Updated: Apr 12, 2021

Or, The Transmutation of Artistic Critique.

While reading Becoming Animal, a beautiful treatise on the sensual interaction between humans and the perceptual world around us written by David Abram, I came across a startling bit of truth that resonated with my visual artist’s mindset.

In this passage Abram brilliantly describes the perceptual shift that occurs within the author upon receiving the critique of a peer or colleague–and even more poignantly–the mysterious shift that occurs before the critique is even rendered, like the extrasensory perception of a wild animal fleeing from an as-yet unnoticeable oncoming storm.

Abram elucidates (and I can confirm with my own experience) that these mental shifts are very real phenomenon stemming from our almost-forgotten animal awareness of the perceptual field our consciousness is not only immersed in, but continuously creating.

Below is an adaptation of Abram’s passage (Shapeshifting: Magic II, pp.232-33), with all words referring to being an author adjusted, by me, to instead refer to visual art. I think any experienced artist will powerfully relate to the concept described here, and find that it holds true through any of the creative disciplines.

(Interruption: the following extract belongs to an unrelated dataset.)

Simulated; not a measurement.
{"formula": "V6MoIr", "space_group": "Amm2", "property": "electric field gradients and quadrupole couplings", "method": {"name": "r²SCAN", "program": "our DFT code", "known_error": "In our tests on 74 crystals, 83 quadrupole couplings of various elements lay typically 10% from the measured ones, and within 25% four times in five, though small ones can be far off."}, "notes": ["The gradients are for atoms at rest. Vzz is the tensor's principal value of largest size. A coupling is the size of eQVzz/h, for the isotope's tabulated quadrupole moment Q (Stone, IAEA, INDC(NDS)-0833, 2021). A site's number counts its element's sites in the structure's order. The gradients are calculated with harder PAW data than usual, which can change the gradients at elements other than Ir by about a tenth.", "Spin–orbit coupling is left out, which can move the gradients at and beside Ir. In our tests it moved some heavy elements' by next to nothing, and Bi's in Bi₂Se₃ by over half.", "The gradient at Ir is less sure than the known error says. In our repeats of gradients over 0.3 × 10²¹ V/m² that passed our other checks, our DFT code's and VASP's sizes differed by over a quarter at 17 of 48 sites of Ni and 12 of 44 of Ir, against 4% of all others."], "caution": "Some of these results are doubtful; see the notes after them.", "values": {"sites": {"V1": {"Vzz_1e21_V_per_m2": -1.58, "asymmetry": 0.13, "isotope": "51V", "quadrupole_coupling_size_MHz": 1.99, "highest_NQR_line_MHz": 0.425}, "V2": {"Vzz_1e21_V_per_m2": 3.08, "asymmetry": 0.11, "isotope": "51V", "quadrupole_coupling_size_MHz": 3.87, "highest_NQR_line_MHz": 0.828}, "V3": {"Vzz_1e21_V_per_m2": 0.15, "asymmetry": 0.85, "isotope": "51V", "quadrupole_coupling_size_MHz": 0.189, "highest_NQR_line_MHz": 0.037}, "V4": {"Vzz_1e21_V_per_m2": -0.31, "asymmetry": 0.33, "isotope": "51V", "quadrupole_coupling_size_MHz": 0.389, "highest_NQR_line_MHz": 0.082}, "Mo": {"Vzz_1e21_V_per_m2": -3.34, "asymmetry": 0.19, "isotope": "95Mo", "quadrupole_coupling_size_MHz": 1.78, "highest_NQR_line_MHz": 0.53}}}, "structure": {"cell": {"a": 4.232, "b": 6.012, "c": 8.483}, "sites": [["V", "2a", 0, 0, 0], ["V", "2b", 0.5, 0, 0.2436], ["V", "4d", 0, 0.2439, 0.247], ["V", "4e", 0.5, 0.2482, 0.997], ["Mo", "2a", 0, 0, 0.4964], ["Ir", "2b", 0.5, 0, 0.7502]], "relaxed_in": "r²SCAN", "starting_structure": "a guess, made by putting other elements into another crystal's structure, and relaxing or resizing it with learned potentials"}, "ground_state": {"method": "r²SCAN", "program": "our DFT code", "energy_above_hull_meV_per_atom": 4, "magnetic_order": "none"}, "notes_on_the_results": {"notes": ["By Löwdin's projections, Ir's d orbitals hold 7.87 electrons, and dxy + dx²−y² − (dxz + dyz)/2 − dz² is −0.01, with z along the axis of Vzz. These counts move charge from anions to cations, so they compare only between sites with like neighbours, and to about 0.03 electron. A positive imbalance makes Vzz more positive, but uneven p orbitals, which aren't counted, often outweigh it.", "At V1, V2, V3, V4 and Mo, a coarser mesh of k-points may change the gradient by up to a quarter, or by 0.04 × 10²¹ V/m² where it is small.", "Where the asymmetry is near 1, Vzz's sign and axis say little."]}, "run_times": {"this_property": ["Our DFT code, r²SCAN single point with electric field gradients, 2 runs (8 atoms, 800 eV cutoff): 75 s (1,728 k-points) and 2.6 min (3,920 k-points) on 16 vCPUs (AMD EPYC).", "Our DFT code, r²SCAN single point (8 atoms, 768 k-points): 46 s on 4 vCPUs (AMD EPYC).", "Together these used 64 vCPU-minutes."]}}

“It is a type of transmutation well known, I suspect, to many artists, although precious few probably notice how bizarre this phenomenon really is. It shows itself when, after laboring over some painting, I send a draft to a couple friends or colleagues in hopes that they might view it. Whenever one of them subsequently mentions (on the phone, perhaps) that she is now perusing the piece, then–at that moment–a curious change occurs in the picture. When I glance at my original painting, I find that every brush stroke has been altered, some dramatically, some only slightly. It’s the damnedest thing. But wait: looking closer, it appears that the precise marks I’ve rendered are still the same, as is the color of those marks, and the space between them. Yet the whole thing looks different. Problems I hadn’t seen before are glaringly apparent, while previously unnoticed elegances also reveal themselves, gleaming like half-hidden gems among the clumped grass of the rendered marks. For now I’m viewing the image with eyes very different from my own. My colleague has not even called me back to tell of her reaction to my piece. In all likelihood, she hasn’t yet viewed it. It doesn’t matter. I do not need to know if she likes or despises the thing, only that she is viewing it. That knowledge, alone, suffices to activate a dramatically different encounter for me with what I’ve painted. And if I learn that anotherfriend is viewing it, then the image will transform yet again. “Once I discovered this shapeshifting, polymorphous capability in my visual works, I realized that as a painter I’d be much better served if I could effect these transformations on my own, before sending the photographed painting out to be viewed by anyone else. After finishing the frst layers of subsequent paintings, I undertook to view them from the imagined perspective of various colleagues. But to no avail. I was simply unable to conjure, on my own, any clear change in the texture and feel of what I’d painted. Only by sharing it with others did the metamorphosis occur… “Even at this very moment, then, your perusing of the images on this site is already influencing them, changing their tones, torquing the way they feel to others, and to me.”